If the ultimate concept of I-14 is to consolidate the TX/LA corridors with the proposed "14th Amendment Highway" in MS/AL/GA, than it's less of a long shot.
Politicians can spam the idea all they want. Actually paying for it and building it is an entirely different matter.
There are numerous highway projects of much greater importance in Texas and Louisiana that need to be completed well ahead of this I-14 nonsense. Mississippi is too broke to fund their portion of I-69 and The Great River Bridge. They're having a hard enough time just trying to bring US-78 up to Interstate standards to sign it as I-22. This I-14 deal would be a much more costly project than any of those existing needs.

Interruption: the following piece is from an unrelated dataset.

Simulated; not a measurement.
{"formula": "FrCu(SO4)2", "space_group": "P-1", "property": "orbital make-up of the electronic states", "method": {"name": "r²SCAN, with Löwdin's projections of the states", "program": "our DFT code", "known_error": "In our tests on 61 crystals, our DFT code and VASP agreed within 0.05 eV on a centre and 1 point on a share nine times in ten, but another choice of orbitals often changes a share by 10 to 60% of itself, and typically moves a centre by 0.1 eV, or by 0.3 for an early metal's d and 0.7 for a metal's p."}, "notes": ["Our DFT code projects the states on free atoms' orbitals, made orthogonal by Löwdin's method, and our own script averages over energy, so counts and shares are approximate.", "A shell's centre is the mean energy of the middle 80% of its filled states, over all its element's atoms, and its marks are the means around their 10% and 90% points. Its count includes its share of the bonds, so a formally empty shell has one too.", "What a shell has below the lowest energy that is counted, as in the 2s bands of N, O and F, is left out, so its count can be short.", "Energies are from the valence-band top, and states are counted down to −12 eV. A shell may have gaps between its marks, so its centre is a mean and needn't be a level. Weight in a distant band can pull a mark far out, and the centre too.", "The shares of the highest filled and the lowest empty state are means over any states that are degenerate with them. Those within 0.3 eV can differ, since a flatter band nearby can outweigh that state.", "The rest of the states lies in shells that aren't named, such as most elements' outer s, or in no orbital, as between the atoms. Most metals' empty p shells aren't projected on, so their neighbours' counts and shares take in part of that weight.", "The values leave out spin–orbit coupling.", "The remaining notes are on the crystal's structure and ground state.", "Nearly all the compounds of Fr from which the hull is built are copies of like elements' compounds, so a missing competing phase is likelier than usual.", "r²SCAN binds monovalent Cu in oxides too weakly against divalent Cu and the metal, by about 0.1 eV for each Cu atom in our test against measurement. So it makes Cu₂O unstable against CuO and Cu, though the real one is stable.", "In our tests on oxides and fluorides of Cu or Ag that is beyond divalent, the gap in r²SCAN was typically 45 to 65% narrower than HSE06's, which may itself be too wide."], "caution": "The crystal's structure or ground state is in some doubt; see the notes after the results.", "values": {"filled_shells": {"Cu 3d": {"electrons_per_atom": 9.1, "centre_eV": -2.33, "lower_mark_eV": -5.1, "upper_mark_eV": -0.9}, "S 3p": {"electrons_per_atom": 1.2, "centre_eV": -5.91, "lower_mark_eV": -7.7, "upper_mark_eV": -2.8}, "O 2p": {"electrons_per_atom": 4.8, "centre_eV": -2.82, "lower_mark_eV": -7.0, "upper_mark_eV": -0.3}}, "shares_within_0.3_eV_of_the_valence_band_top_percent": {"O 2p": 91, "Cu 3d": 7, "the rest": 2}, "shares_within_0.3_eV_of_the_conduction_band_bottom_percent": {"O 2p": 58, "Cu 3d": 37, "S 3p": 1, "the rest": 5}, "shares_of_the_highest_filled_state_percent": {"O 2p": 85, "Cu 3d": 14, "the rest": 2}, "shares_of_the_lowest_empty_state_percent": {"O 2p": 56, "Cu 3d": 37, "S 3p": 1, "the rest": 5}}, "structure": {"cell": {"a": 4.334, "b": 5.189, "c": 9.344, "alpha": 71.11, "beta": 85.46, "gamma": 69.74}, "sites": [["Fr", "1a", 0, 0, 0], ["Cu", "1g", 0, 0.5, 0.5], ["S", "2i", 0.409, 0.6661, 0.6889], ["O", "2i", 0.1976, 0.7176, 0.5548], ["O", "2i", 0.2458, 0.5334, 0.3277], ["O", "2i", 0.3062, 0.5069, 0.8317], ["O", "2i", 0.5927, 0.0501, 0.3192]], "relaxed_in": "r²SCAN", "starting_structure": "a guess, made by putting other elements into another crystal's structure, with its cell estimated from like compounds, by learned potentials and a fit to DFT's volumes"}, "ground_state": {"method": "r²SCAN", "program": "our DFT code", "energy_above_hull_meV_per_atom": 31, "magnetic_order": "none"}, "notes_on_the_results": {"notes": ["The remaining notes are on the crystal's structure and ground state.", "The crystal's relaxation moved far from the starting structure."]}, "run_times": {"this_property": ["Our DFT code, r²SCAN single point with density of states (12 atoms, 108 k-points, 1,176-point k-mesh for the density of states): 46 s on 16 vCPUs (Intel Xeon)."]}}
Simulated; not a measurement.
{"title": "Al in place of Ga, by its depth in GaAs(110)", "sort": "surface segregation", "process": "epitaxy on GaAs from the vapour, or its doping, pretreatment or contamination", "equation": "Al (deep) + Ga (shallow) → Al (shallow) + Ga (deep)", "surface": "GaAs(110): unreconstructed, and the face of cleavage rather than the usual one of growth. It is clean.", "series": [{"series": "surface segregation, as the face changes (dopant: Al; its sublattice: cation sites; crystal: GaAs; cover: none)", "what_changes": "the face", "here": "(110)"}, {"series": "surface segregation, as the dopant changes (its sublattice: cation sites; crystal: GaAs; face: (110); cover: none)", "what_changes": "the dopant", "here": "Al"}, {"series": "surface segregation, as the crystal changes (dopant: Al; its sublattice: cation sites; face: (110); cover: none)", "what_changes": "the crystal", "here": "GaAs"}, {"series": "surface segregation, as the strain changes (dopant: Al; its sublattice: cation sites; crystal: GaAs; face: (110); cover: none)", "what_changes": "the strain", "here": "none"}], "method": {"slab": "The slab has 9 atomic layers, and was built at the bulk's r²SCAN+rVV10 lattice constants. Its lowest layer is held, as is the underside's ending of H. The top's reconstruction and cover were chosen, and weren't tested against others. The dopant was relaxed from the lattice's sites. No other form, such as an interstitial, was searched for. For this record DFT relaxed all but the 24 held atoms of the slab's 120 (AlGa₅₃As₅₄H₁₂), in a periodic cell of 11.98 by 11.30 Å at 90° (1.35 nm²) that is 30 Å high.", "dft": "Plane-wave PAW DFT in our DFT code, with a cutoff of 510 eV (around which the plane waves fade out), a 2×2 mesh of k-points shifted from Γ by 0.5 and 0.5 of a step, Gaussian smearing of 0.02 eV and a dipole correction. Structures were converged on r²SCAN+rVV10's own forces, to 0.03 eV/Å unless a doubt says otherwise, by our optimiser, in which a learned potential only chooses the next point. Each energy is then a single point with a search for lower electronic states, magnetic ones included. The values in HSE06-D3(BJ), rev-vdW-DF2, RPBE and ωB97M-V are such single points on r²SCAN+rVV10's structures, and not those methods' own minima or saddles. RPBE has no dispersion term, so can put a state that dispersion binds, as it does a large adsorbed molecule, far too high.", "search": "Each slab was relaxed by DFT from the built lattice, with no search for rebuilt forms, so a lower form may exist."}, "known_errors": ["This sort of step missed our check against measurements. Against 6 measured segregation enthalpies on Si(001) and Ge(001), r²SCAN+rVV10 was off by 0.29 eV on average (53% of their mean size), and too low in 4. On the same structures the error was 0.30 eV (53%) in HSE06-D3(BJ), 0.26 eV (47%) in rev-vdW-DF2, 0.28 eV (51%) in RPBE. Of 9 differences over 0.3 eV between those cases, r²SCAN+rVV10 had the right sign in 8, and was off by 0.39 eV (72%) on average. The references are all one laboratory's, from growth that may not have reached equilibrium, and no compound was checked.", "On our structures, mostly of non-metals, VASP's single points repeated 133 of r²SCAN+rVV10's barriers to 0.008 eV on average (1% of their mean size), and 159 reaction energies to 0.012 eV (1%). A finer k-mesh moved such values by under 0.01 eV on average (under 1%), and by 0.17 eV at most.", "Segregation energies can depend more on the k-mesh than that average, where the dopant gives a carrier. For O and Si under GaN(10-10), and P and As under Si(001), finer meshes made r²SCAN+rVV10's values 0.03 to 0.09 eV less negative (3 to 66%). On that GaN face they also put the deep donor's spread-out electron below its trapped one, which the usual mesh favours. Two acceptors' values there moved by under 0.01 eV.", "Energies are electronic ones, extrapolated to no smearing, with no zero-point, thermal or entropy terms and no spin–orbit coupling. They hold for this slab and coverage, and the slab's size wasn't varied for this case."], "values": [{"quantity": "segregation energy to the top atomic layer", "definition": "The neutral slab's energy with the Al atom there, less that with it in the sixth atomic layer, so it's negative where the shallower site is favoured. There is one Al atom to 135 Å² of the face, so neither state is the dilute bulk's.", "eV": {"r²SCAN+rVV10": 0.2, "HSE06-D3(BJ)": 0.22, "rev-vdW-DF2": 0.23, "RPBE": 0.25, "ωB97M-V": 0.22}, "agreement": "The slab's 4 methods with dispersion agree on the sign, and span 0.03 eV, or 15% of r²SCAN+rVV10's value. RPBE, without dispersion, has the same sign as r²SCAN+rVV10."}, {"quantity": "segregation energy to the second atomic layer", "definition": "As for the value before, at this site.", "eV": {"r²SCAN+rVV10": -0.03, "HSE06-D3(BJ)": -0.04, "rev-vdW-DF2": -0.01, "RPBE": -0.02, "ωB97M-V": -0.03}, "agreement": "The slab's 4 methods with dispersion agree on the sign, and span 0.03 eV."}, {"quantity": "segregation energy to the third atomic layer", "definition": "As for the value before, at this site.", "eV": {"r²SCAN+rVV10": 0.01, "HSE06-D3(BJ)": 0.0, "rev-vdW-DF2": 0.01, "RPBE": 0.0, "ωB97M-V": 0.01}, "agreement": "The slab's 4 methods with dispersion span 0.01 eV."}, {"quantity": "segregation energy to the fourth atomic layer", "definition": "As for the value before, at this site.", "eV": {"r²SCAN+rVV10": 0.0, "HSE06-D3(BJ)": 0.0, "rev-vdW-DF2": 0.0, "RPBE": 0.0, "ωB97M-V": 0.0}, "agreement": "The slab's 4 methods with dispersion span 0.00 eV."}], "states": {"about": "All of these are r²SCAN+rVV10's, unless a key names another method. An atom's number is its place in the cell, and a bonded neighbour is any atom within about 1.3 times the sum of the covalent radii, which at a saddle can be a mere contact. A slab's gap and edges are those of the whole thin slab at its k-points, surface states and underside included, so they aren't the material's own. Those points omit Γ, so they can overstate even the slab's gap, and serve only to compare states. The dipole is the whole cell's, and is positive where its positive end is on top.", "each": [{"state": "Al in the top atomic layer", "formula": "AlGa₅₃As₅₄H₁₂", "forms_relaxed_by_dft": 1, "bonded_neighbours_Å": {"Al5": "As17 2.42, As2 2.42, As3 2.42"}, "bader_charges_e": {"Al5": 1.95}, "gap_eV": {"r²SCAN+rVV10": 1.57, "HSE06-D3(BJ)": 1.94}, "band_edges_from_the_vacuum_eV": {"r²SCAN+rVV10": {"highest_filled": -5.35, "lowest_empty": -3.78}, "HSE06-D3(BJ)": {"highest_filled": -5.51, "lowest_empty": -3.57}}, "dipole_e_Å": -0.13, "positions_Å": "As2 3.99 1.15 23.49; As3 7.99 1.15 23.49; Al5 5.99 2.33 22.81; As17 5.99 4.17 21.24"}, {"state": "Al in the second atomic layer", "formula": "AlGa₅₃As₅₄H₁₂", "forms_relaxed_by_dft": 1, "bonded_neighbours_Å": {"Al14": "As23 2.45, As22 2.45, As2 2.46, As26 2.48"}, "bader_charges_e": {"Al14": 2.07}, "gap_eV": {"r²SCAN+rVV10": 1.55, "HSE06-D3(BJ)": 1.92}, "band_edges_from_the_vacuum_eV": {"r²SCAN+rVV10": {"highest_filled": -5.37, "lowest_empty": -3.81}, "HSE06-D3(BJ)": {"highest_filled": -5.53, "lowest_empty": -3.61}}, "dipole_e_Å": -0.14, "positions_Å": "As2 3.99 1.17 23.49; Al14 3.99 -0.05 21.35; As22 2.00 -1.48 21.23; As23 5.99 -1.48 21.23; As26 3.99 1.31 19.28"}, {"state": "Al in the third atomic layer", "formula": "AlGa₅₃As₅₄H₁₂", "forms_relaxed_by_dft": 1, "bonded_neighbours_Å": {"Al29": "As41 2.44, As26 2.45, As27 2.45, As17 2.46"}, "bader_charges_e": {"Al29": 2.09}, "gap_eV": {"r²SCAN+rVV10": 1.56, "HSE06-D3(BJ)": 1.93}, "band_edges_from_the_vacuum_eV": {"r²SCAN+rVV10": {"highest_filled": -5.36, "lowest_empty": -3.79}, "HSE06-D3(BJ)": {"highest_filled": -5.52, "lowest_empty": -3.59}}, "dipole_e_Å": -0.13, "positions_Å": "As17 5.99 4.17 21.23; As26 3.99 1.31 19.28; As27 7.99 1.31 19.28; Al29 5.99 2.74 19.23; As41 5.99 4.16 17.24"}, {"state": "Al in the fourth atomic layer", "formula": "AlGa₅₃As₅₄H₁₂", "forms_relaxed_by_dft": 1, "bonded_neighbours_Å": {"Al38": "As46 2.45, As47 2.45, As26 2.45, As50 2.45"}, "bader_charges_e": {"Al38": 2.1}, "gap_eV": {"r²SCAN+rVV10": 1.58, "HSE06-D3(BJ)": 1.95}, "band_edges_from_the_vacuum_eV": {"r²SCAN+rVV10": {"highest_filled": -5.36, "lowest_empty": -3.79}, "HSE06-D3(BJ)": {"highest_filled": -5.52, "lowest_empty": -3.58}}, "dipole_e_Å": -0.13, "positions_Å": "As26 3.99 1.32 19.28; Al38 3.99 -0.08 17.26; As46 2.00 -1.49 17.24; As47 5.99 -1.49 17.24; As50 3.99 1.32 15.25"}, {"state": "Al in the sixth atomic layer", "formula": "AlGa₅₃As₅₄H₁₂", "forms_relaxed_by_dft": 1, "bonded_neighbours_Å": {"Al62": "As71 2.45, As70 2.45, As50 2.45, As74 2.45"}, "bader_charges_e": {"Al62": 2.1}, "gap_eV": {"r²SCAN+rVV10": 1.58, "HSE06-D3(BJ)": 1.95}, "band_edges_from_the_vacuum_eV": {"r²SCAN+rVV10": {"highest_filled": -5.36, "lowest_empty": -3.78}, "HSE06-D3(BJ)": {"highest_filled": -5.52, "lowest_empty": -3.57}}, "dipole_e_Å": -0.13, "positions_Å": "As50 3.99 1.32 15.26; Al62 3.99 -0.08 13.25; As70 2.00 -1.50 13.27; As71 5.99 -1.50 13.27; As74 3.99 1.32 11.24"}]}, "run_times": ["r²SCAN+rVV10 relaxation in our DFT code, with the learned potential PET-MAD choosing the steps, 5 runs (120 atoms): 188 to 649 s each on 16 vCPUs (AMD EPYC, Intel Xeon).", "r²SCAN+rVV10 single point in our DFT code, with a search for lower electronic states, 5 runs (120 atoms): 326 to 532 s each on 16 vCPUs (AMD EPYC, Intel Xeon).", "rev-vdW-DF2 single point in our DFT code, with a search for lower electronic states, 5 runs (120 atoms): 194 to 322 s each on 16 vCPUs (AMD EPYC, Intel Xeon).", "RPBE single point in our DFT code, with a search for lower electronic states, 5 runs (120 atoms): 225 to 395 s each on 16 vCPUs (AMD EPYC, Intel Xeon).", "HSE06-D3(BJ) single point in our DFT code, with a search for lower electronic states, 3 runs (120 atoms): 682 to 1,114 s each on 32 vCPUs (AMD EPYC).", "ωB97M-V single point in our DFT code, with a search for lower electronic states, 4 runs (120 atoms): 2,879 to 3,693 s each on 32 vCPUs (AMD EPYC).", "HSE06-D3(BJ) single point in our DFT code, with a search for lower electronic states, 2 runs (120 atoms): 36 to 47 s each on one H100.", "ωB97M-V single point in our DFT code, with a search for lower electronic states (120 atoms): 100 s on one H100."]}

Alabama has long wanted an Interstate going West out of Montgomery to meet up with I-20 at the MS border. That span could just as easily be numbered as an extension of I-85 as any number of other concepts that have been floated through the years, like an I-16 extension or this I-14 idea. But, again, where is the funding coming from to built this?
Georgia has plenty of its own upgrade needs for existing highways, particularly in the metro Atlanta area.
Overall, this I-14 project looks like a giant, un-funded mandate. The route will be so crooked, if ever completed, that it won't draw very much traffic at all off the I-20 and I-10 corridors.
I-14 would've been better suited for connecting Houston to Austin, and then back to I-10 in west Texas, IMO, since it would give Austin an interstate connection to the East and West coasts. The currently designated section of I-14 could've easily became an I-x35.
Houston to Austin is a far more legitimate corridor to target with an Interstate highway upgrade. I guess now it will have to be another I-12 rather than I-14.
Surely they will come up with something to satisfy the need for an interstate-standard Houston-Austin corridor. I could be wrong, but I'm not sure if a western I-12 would be a good idea, as I think it might cause confusion due to being in such close proximity to the existing, eastern Interstate 12.
I don't see any problem with calling a Houston-Austin Interstate I-12. The Interstate system already has numerous duplicate 2di routes (I-74, I-76, I-84, I-88), disconnected 2di routes (I-49, I-69) and other additional duplicate routes that may be added to the system (I-66, I-87).
I think the Houston-Austin route is too long to carry a 3-digit designation. That corridor could easily be expanded both East (to Beaumont) and West (to the US-290/I-10 interchange in West Texas). The only alternative I see to "I-12" is a letter suffix route, like "I-10N." That would open a whole can of worms on how to treat the existing I-10 route. In the past certain Interstates like I-5, I-15, I-70 and I-80 had suffixed routes while they kept their parent number from being suffixed.